The following tests FAILED:
      8 - Test_DegradationChecker (SEGFAULT)
      9 - Test_DisjunctionConstraint (SEGFAULT)
     10 - Test_DnCWorker (SEGFAULT)
     11 - Test_Engine (SEGFAULT)
     12 - Test_Equation (SEGFAULT)
     17 - Test_MILPEncoder (SEGFAULT)
     34 - Test_LUFactorization (SEGFAULT)
     36 - Test_PermutationMatrix (SEGFAULT)
     43 - Test_SparseUnsortedList (SEGFAULT)
     49 - Test_GurobiWrapper (SEGFAULT)
     53 - Test_LinearExpression (SEGFAULT)
     55 - Test_MString (SEGFAULT)
     56 - Test_MStringf (SEGFAULT)
     57 - Test_Map (SEGFAULT)
     62 - Test_Vector (SEGFAULT)
     63 - Test_MatrixMultiplication (SEGFAULT)
     73 - Test_OnnxParser (SEGFAULT)
     75 - Test_QueryLoader (SEGFAULT)
     77 - Test_NetworkLevelReasoner (SEGFAULT)
     78 - Test_WsLayerElimination (SEGFAULT)
     81 - Test_Checker (SEGFAULT)
     83 - Test_UnsatCertificateNode (SEGFAULT)
     84 - Test_UnsatCertificateUtils (SEGFAULT)
wu-haoze commented 3 months ago

@MatthewDaggitt , to understand the issue better,

  1. after pulling from the master and rebuild, do you recall it downloading and re-compiling external packages?
  2. What if you remove all downloaded packages from the tools/ directory and recompile? I wonder whether it's because the packages in the tools directory were built for C++11 instead of C++17.
MatthewDaggitt commented 3 months ago
  1. after pulling from the master and rebuild, do you recall it downloading and re-compiling external packages?

No I didn't.

  1. What if you remove all downloaded packages from the tools/ directory and recompile?

No, I've recloned the entire Marabou repo and built from scratch again, downloading everything anew. Still segfaults in exactly the same way. I'll try to pinpoint the commit where this problem starts.

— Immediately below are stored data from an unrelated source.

First-principles data

| Compound | Symmetry | Case | measured | Method | Remark | Result |
|---|---|---|---|---|---|---|
| Sb | Pm-3m | - | - | vdW-DF-cx | doubtful | DOS near EF (about ±0.2 eV) 0.495 states/eV per atom |
| sodium zinc sulfide Na2ZnS2 | Ibam, #72 | - | - | LDA | - | formation energy -1.11 eV/atom |
| wurtzite InSb | - | -2% biaxial strain in the (0001) plane | unstrained InSb (sphalerite, F-43m): band gap = 0.18 eV (at Γ) | TPSS | - | computed band gap 0.00 eV |
| cadmium mercury zinc sulfide Cd2HgZn3S6 | P3m1, #156 | - | - | MACE-MPA-0+D3(BJ) (machine-learned potential) | - | B0 65 GPa |
| ZrMoSi | P-62m | - | - | MACE-MPA-0 (machine-learned potential) | - | B0 198 GPa |
| molybdenum rhenium selenide Mo3ReSe8 | Pmm2, #25 | - | - | GFN1-xTB (tight binding) | doubtful: it relaxed to a cell whose proportions differ from the given one's by over 8% | mean atomic volume 19.8 A^3/atom |
| cobalt nickel carbide Co3NiC2 | Pm, #6 | +2.4% biaxial strain in the (001) plane, other dimensions held | - | PBEsol | - | DOS near EF (about ±0.2 eV) 0.667 states/eV per atom; mean biaxial stress (tension positive) 12.81 GPa |
| CoSb6S2 | P-62m | - | - | LDA | without LO-TO splitting | highest Γ-point phonon frequency 192 cm^-1 |
| Mo2SSe3 | Pmn21 | -0.8% biaxial strain in the (001) plane | - | MACE-MPA-0+D3(BJ) (machine-learned potential) | - | strain energy per atom 1.951 meV per atom; mean biaxial stress (tension positive) -1.996 GPa |
| thortveitite (Sc2Si2O7) | C2/m, #12 | -2% biaxial strain in the (001) plane | - | PBE | - | me* 2.07 m_e |
| vanadium nickel silicide VNi3Si8 | Cmmm, #65 | - | - | RPBE | - | mean atomic volume 14.3 A^3/atom |
| CuBiSCl2 | Cmcm, #63 | - | band gap = 1.44 eV (polycrystal, optical transmission) | PBEsol | - | computed direct band gap 0.587 eV |
| TiCrCo4 intermetallic | F-43m, #216 | -2.25% biaxial strain in the (001) plane, other dimensions held | - | PBEsol | - | total magnetic moment per atom 0.99 μB/atom |
| PbSrHf2O6 | Pmm2 | - | - | r2SCAN | doubtful: it includes the strain energy of another functional's geometry | relative energy vs. the P4/mmm polymorph -16.61 meV per atom |
| KAu4In6 intermetallic | P-6m2, #187 | - | - | LAK | - | DOS near EF (about ±0.4 eV) 0.325 states/eV per atom |
| magnesium zinc aluminum telluride MgZnAl4Te8 | F-43m, #216 | - | - | PBE | - | formation energy -0.45 eV/atom |
| NbAg intermetallic | P63/mmc, #194 | - | - | PBEsol | - | DOS near EF (about ±0.2 eV) 1.082 states/eV per atom; average vF 2.464 10⁵ m/s |
| K4ZnAsP | R3m, #160 | +3% uniaxial strain along [11-20] | - | PBE0@PBE | - | computed band gap 2.06 eV |
| tungsten molybdenum sulfide W2MoS6 | P3m1, #156 | +1.5% biaxial strain in the (0001) plane | - | rVV10 | - | mean atomic volume 18.9 A^3/atom |
| CoNiGeSi | P21/m | - | - | MACE-MPA-0 (machine-learned potential) | - | mean atomic volume 12.7 A^3/atom |
| ordered Hf0.5Zr0.5Se2 | P-3m1, #164 | +2.4% shear strain between [1-100] and [11-20] | - | PBE+D3(BJ) | doubtful: the gap is so narrow that the bands may be crossed or inverted | computed band gap 0.06 eV |
| lutetium tantalum niobium oxide Lu2TaNbO8 | P2, #3 | -1.5% uniaxial strain along [100] | - | PBE | - | mean atomic volume 12.2 A^3/atom |
| PtHg2 | P4/mmm | -1.5% uniaxial strain along [110] | - | PET-MAD-S 1.6 (machine-learned potential) | - | strain energy per atom 0.617 meV per atom; uniaxial tensile stress (negative in compression) -0.574 GPa |
| WTiSSe3 | P3m1, #156 | - | - | MS2 | doubtful: it includes the strain energy of another functional's geometry | formation energy -0.82 eV/atom |
| NbO2 | Fm-3m | at 6 GPa | - | optB88-vdW | - | DOS near EF (about ±0.2 eV) 1.171 states/eV per atom; average vF 1.851 10⁵ m/s |
| titanium molybdenum telluride TiMoTe4 | P21/m, #11 | - | - | LDA | - | DOS near EF (about ±0.4 eV) 0.462 states/eV per atom |
| zirconium oxide ZrO2 | P42/nmc, #137 | +3% biaxial strain in the (001) plane, other dimensions held | - | PBE | - | strain energy per atom 32.31 meV per atom; mean biaxial stress (tension positive) 14.50 GPa |
| CaCO3 | Ama2, #40 | - | a = 8.472, b = 7.157, c = 4.127 Å (293 K, diffraction, on the paper's own axes); CaCO3 (phase not stated): density = 2700 kg/m³, or 2.7 g/cm³ (biological mineral) | PBE | - | lattice parameter a 8.527 Å; b 6.547 Å; unit cell dimension c 4.602 Å; ρ 2.587 g/cm3; average nearest-neighbor distance ⟨dNN⟩ 1.512 Å; min. Ca–1NN distance 2.366 Å |
| MgCdSe2 | P3m1 | - | - | LDA | - | computed band gap 1.14 eV |
| titanium chromium oxide TiCr3O6 | R3, #146 | +4.5% shear strain between [1-100] and [0001] | - | PBE | - | DOS near EF (about ±0.2 eV) 0.390 states/eV per atom; spin polarisation in the vicinity of the Fermi level -93.84 %; max. atomic spin moment ms 2.347 μ_B; strain energy per atom 6.293 meV per atom; shear stress σs 4.694 GPa |
| NbWS2Te2 | P3m1 | +0.8% uniaxial strain along [1-100] | - | PBE+D3(BJ) | - | lattice parameter a 3.405 Å; unit cell dimension c 12.85 Å; ρ 7.710 g/cm3; average nearest-neighbor distance ⟨dNN⟩ 2.543 Å; min. W–1NN distance 2.438 Å; maximum distance from W to its first-shell neighbors 2.729 Å |
| CuSn4 intermetallic | Ccce, #68 | -1% uniaxial strain along [010] | - | PBEsol | - | mean atomic volume 23.2 A^3/atom |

wu-haoze commented 3 months ago

@MatthewDaggitt This fix seems to resolve the issue you encountered: https://github.com/NeuralNetworkVerification/Marabou/pull/779/commits/f93fb3ebddf0e320828c728797148af6a08bc539

The issue is somehow indeed with the external dependency. Could you please try this fix and see if it fixes the issue locally?

UPDATE:

Please try this instead: https://github.com/NeuralNetworkVerification/Marabou/pull/779/commits/47e920b781b00cea884ee1cab4efe06a9baea61d

MatthewDaggitt commented 2 months ago

Hi @wu-haoze, unfortunately that doesn't fix the error for me. Even when I'm using 1.84 I still get the same error...

Trying 1.74 now.... Yup same problem with 1.74. So doesn't seem to be connected to boost for me.

MatthewDaggitt commented 2 months ago

Okay, so I've now tried building commit f9c12cab9c87d20bc1d57ea5b6f0a8d072a859f7 which I know was good, but that now fails...

So as you say @wu-haoze it must be something non-deterministic in our environments that have changed. You mentioned that the CI was failing? Do you have a link to the failed run?

MatthewDaggitt commented 2 months ago

I guess the next step would be actually to go in and find where the segfault is and why...

wu-haoze commented 2 months ago

@MatthewDaggitt This is the failed run: https://github.com/NeuralNetworkVerification/Marabou/actions/runs/8322539902/job/22770512318

wu-haoze commented 2 months ago

@MatthewDaggitt could this line be the culprit?

https://github.com/NeuralNetworkVerification/Marabou/blob/31eee10f610faeec7ffacb1600be15b940cb094d/tools/download_boost.sh#L25

The flag is still C++11. Could you please check whether changing it to c++17 and recompile boost would fix the problem?

MatthewDaggitt commented 2 months ago

No, unfortunately it doesn't....

GirardR1006 commented 2 days ago

Confirmed that the segfault in the test is still here (commit 3c8e1054ff10d4371525ff1e7e15f18430a2b6d2) while building locally on a Ubuntu 22.04 with g++ 11.4.0. Installed boost 1.84.

Note that rebuilding on a clean ubuntu docker image results on success for the whole test suite. To reproduce with docker:

docker run -it ubuntu:latest
apt install g++ wget git cmake python3 python3-dev
git clone https://github.com/NeuralNetworkVerification/Marabou.git
cd Marabou
mkdir build
cmake ../
cmake --build ..

Inside of this docker image, g++ is version 13.2.0.